The backward method is where we actually do the computations that we solved for in the Math section. Code-wise, this is fairly simple. All we need to do is reconstruct the grad_dict that we flattened in setup_context, do the math, and return the appropriate gradients at the end.

The grad_output value in the function inputs contains the gradient accumulated in the value returned from forward up to this point in the computation graph. In our case, this should just be a scalar value as the loss should be calculated directly on the multi-pose prediction returned from forward.

@staticmethod
def backward(ctx, grad_output):
    """
    ctx is the same context manager from setup_context.
    """

    # Unpack saved tensors
    # We know the first tensor is the list of single-pose predictions, so we can
    #  pop that out first
    preds, *other_tensors = ctx.saved_tensors

    # other_tensors is the list of the flattened grad_dict tensors + the model
    #  parameter tensors that were passed in
    # We know that there are exactly as many grad_dict tensors as there are
    #  grad_dict_keys, so we can take those out as well
    # We don't actually use the model_params tensors, they just need to be passed
    #  so that pytorch knows to assign gradients to them
    grad_dict_tensors = other_tensors[: len(ctx.grad_dict_keys)]

    # Reconstruct the dict that we previously flattened
    grad_dict = Combination.join_grad_dict(ctx.grad_dict_keys, grad_dict_tensors)

    # Calculate our numericall stable substitution value
    Q = torch.logsumexp(preds.detach(), dim=0)

    # Calculate final gradients for each parameter
    final_grads = {}
    for n, grad_list in grad_dict.items():
        final_grads[n] = (
            torch.stack(
                [
                    grad * (pred - Q).exp()
                    for grad, pred in zip(grad_list, preds)
                ],
                axis=-1,
            )
            .detach()
            .sum(axis=-1)
        )

    # Multiply gradients by scalar in grad_output
    for grad in final_grads.values():
        grad *= grad_output

    # Need to return a gradient for each value that was passed in inputs, which will
    #  be the calculated gradients for each of the model_params, and None for
    #  everything else
    return_vals = [None] * 3 + [final_grads[n] for n in ctx.param_names]
    return tuple(return_vals)

MaxCombination

The implementation for the MaxCombination class is fairly simple. In order to subclass the mtenn.combination.Combination abstract class, it only needs to implement the forward method, which should take as inputs all of the inputs that we discussed above in the MaxCombinationFunc.setup_context function. The only thing we need to do in this forward method is call the MaxCombinationFunc.apply function, which is implemented in torch.autograd.Function, and handles the calling of the MaxCombinationFunc.forward, MaxCombinationFunc.setup_context, and MaxCombinationFunc.backward functions.

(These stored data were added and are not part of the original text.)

Output of a DFT surrogate.

We ran ML-DFT-r2SCAN on AlCaO2 (P-1, triclinic) (300 K) and found that its phonon thermal conductivity of the isotopically pure crystal is 7.4 W m-1 K-1.
We ran ML-DFT-r2SCAN on K2O7RaTa2 (I4/mmm, tetragonal) and found that its directionally averaged lattice thermal conductivity κl at room temperature for a monoisotopic composition (Peierls–Boltzmann equation, r2SCAN) is 5.0 W m-1 K-1.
At the ML-HSE06 level, Br6Cs2LiSc (R-3m) shows a predicted E_gap of 4.3 eV.
According to ML-HSE06, Ag2C2Ca5 (C2/m) has a predicted E_gap of 0.0 eV.
At the ML-evGW0 level, ordered Ba0.5Sr0.5Te0.5Se0.5 (P-1) shows a predicted E_gap of 3.5 eV.
At the ML-HSE06 level, MgHg2CdS4 (I-42m) shows a predicted E_gap of 1.8 eV.
At the ML-HSE06 level, MgP2 (C2/m) shows a predicted E_gap of 0.7 eV.
At the ML-HSE06 level, Ag5Cl8Na3 (R-3m) shows a predicted E_gap of 3.1 eV.
At the ML-HSE06 level, F2Fe2Se (I4/mmm) shows a predicted E_gap of 2.2 eV.
At the ML-HSE06 level, Al22As40Mg9Si9 (P2) shows a predicted E_gap of 1.9 eV.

| Formula | Space group | Method | Remark | Maximum zone-center phonon frequency (no LO-TO splitting) [1/cm] |
|---|---|---|---|---|
| Sm3NiSnS7 | P6_3, No. 173 | ML-r²SCAN | without LO-TO splitting | 377 |
| Sc5AgHg2 | I4/mcm, No. 140 | ML-r²SCAN | without LO-TO splitting | 241 |
| Pt3Pd4Sb4 | I-42m, No. 121 | ML-r²SCAN | without LO-TO splitting | 202 |
| Y3CrCo4O9 | P4/nbm, No. 125 | ML-r²SCAN | without LO-TO splitting | 664 |
| Bi2Cu2HfS5 | C2/m, No. 12 | ML-r²SCAN | without LO-TO splitting | 329 |
| KNaAl2S4 | Pmn2_1, No. 31 | ML-r²SCAN | without LO-TO splitting | 506 |
| FeZrF7 | Cmme, No. 67 | ML-r2SCAN+U | without LO-TO splitting | 674 |
| S5In4Sb6 | Pmmn, No. 59 | ML-r2SCAN+rVV10 | without LO-TO splitting | 310 |
| ZnFe2V3O11 | P-1, No. 2 | ML-r2SCAN+U | without LO-TO splitting | 944 |
| NaCrAs2O7 | C2, No. 5 | ML-r2SCAN+U | without LO-TO splitting | 950 |
| Ra3SiB18 | P-1, No. 2 | ML-r²SCAN | without LO-TO splitting | 1121 |
| CoRh2Pt3 | P21/m | ML-r²SCAN | without LO-TO splitting | 227 |
| Zr3Ni3Bi4 | I-43d, No. 220 | ML-r²SCAN | without LO-TO splitting | 231 |
| MnNb | Fm-3m, No. 225 | ML-r²SCAN | without LO-TO splitting | 216 |
| Na2SmLuTi4O12 | P-1, No. 2 | ML-r2SCAN+U | without LO-TO splitting | 823 |
| Li3B20 | Cmmm, No. 65 | ML-r²SCAN | without LO-TO splitting | 1269 |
ML estimates for known or invented materials (not first-principles results)

With ML-DFT-r2SCAN, we obtain for monoclinic Sr13Ca2Cu2Pt4Rh2 in P21/m a predicted bandgap energy of 0.00 eV.

Calculations on the cubic AuZn(110)/cubic GaP(110) interface with ML-r2SCAN+rVV10 with HSE06 band edges (remark: this method failed a lab check) yield a ΦBn of 1.27 eV.

With ML-DFT-r2SCAN, we obtain for trigonal BaCaAu2As2 in P-3m1 a rigidity modulus of 35.1 GPa.

Calculations on P2/c MgWO4(110) on R-3m Ba2NF(10-14) with ML-r2SCAN+rVV10 with HSE06 band edges yield a valence band lineup (MgWO4 measured from Ba2NF) of -3.81 eV.

Calculations on the ErGa3–4H-SiC(000-1) interface with ML-r2SCAN with HSE06 band edges (remark: this method failed a lab check; 4f levels left out) yield a ΦBn of 2.27 eV.

Calculations on orthorhombic SrFe5OsO11 in Pnma with ML-r2SCAN+U yield a bulk elastic modulus of 172 GPa.

With ML-r2SCAN+rVV10, we obtain for monoclinic C4H12AgNSe5 in Cc a predicted bandgap energy of 1.28 eV.

With ML-r2SCAN+rVV10 with HSE06 band edges, we obtain for a tetragonal ScPO4(100)/hexagonal WS2(0001) junction a valence band lineup (ScPO4 measured from WS2) of -3.60 eV.

Calculations on orthorhombic TbHfTaN4 in Pnma with ML-DFT-r2SCAN yield an electronic dielectric constant of 8.6.

With ML-DFT-HSE06, we obtain for C16H15IN2 in P-1 a predicted bandgap energy of 3.52 eV.

With ML-DFT-r2SCAN, we obtain for monoclinic Ca2Mg3Au4 in P21/c an E_form of -0.71 eV atom⁻¹.

With ML-DFT-r2SCAN, we obtain for the Sc3Si5–AlAs(110) interface a γ_int of 0.37 J/m^2.

With ML-DFT-r2SCAN, we obtain for crystalline NbYC2 deposited on Al2O3 (remark: a learned potential made the glass) an ideal work of separation with unrelaxed surfaces of 2.58 J/m^2.

Calculations on cubic BiMoO3 in Im-3 with ML-DFT-r2SCAN yield a rigidity modulus of 58 GPa.

With ML-DFT-r2SCAN, we obtain for tetragonal SrMn4Al2 in P42/mnm a bulk elastic modulus of 58 GPa.

With ML-DFT-r2SCAN, we obtain for orthorhombic NdCu(SO4)(OH)3 in Pnma an E_form of -1.76 eV atom⁻¹.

class MaxCombination(Combination):
    """
    Approximate max of the predictions using the LogSumExp function for smoothness.
    """

    def __init__(self):
        super(MaxCombination, self).__init__()

    def forward(self, pred_list, grad_dict, param_names, *model_params):
        return MaxCombinationFunc.apply(
            pred_list, grad_dict, param_names, *model_params
        )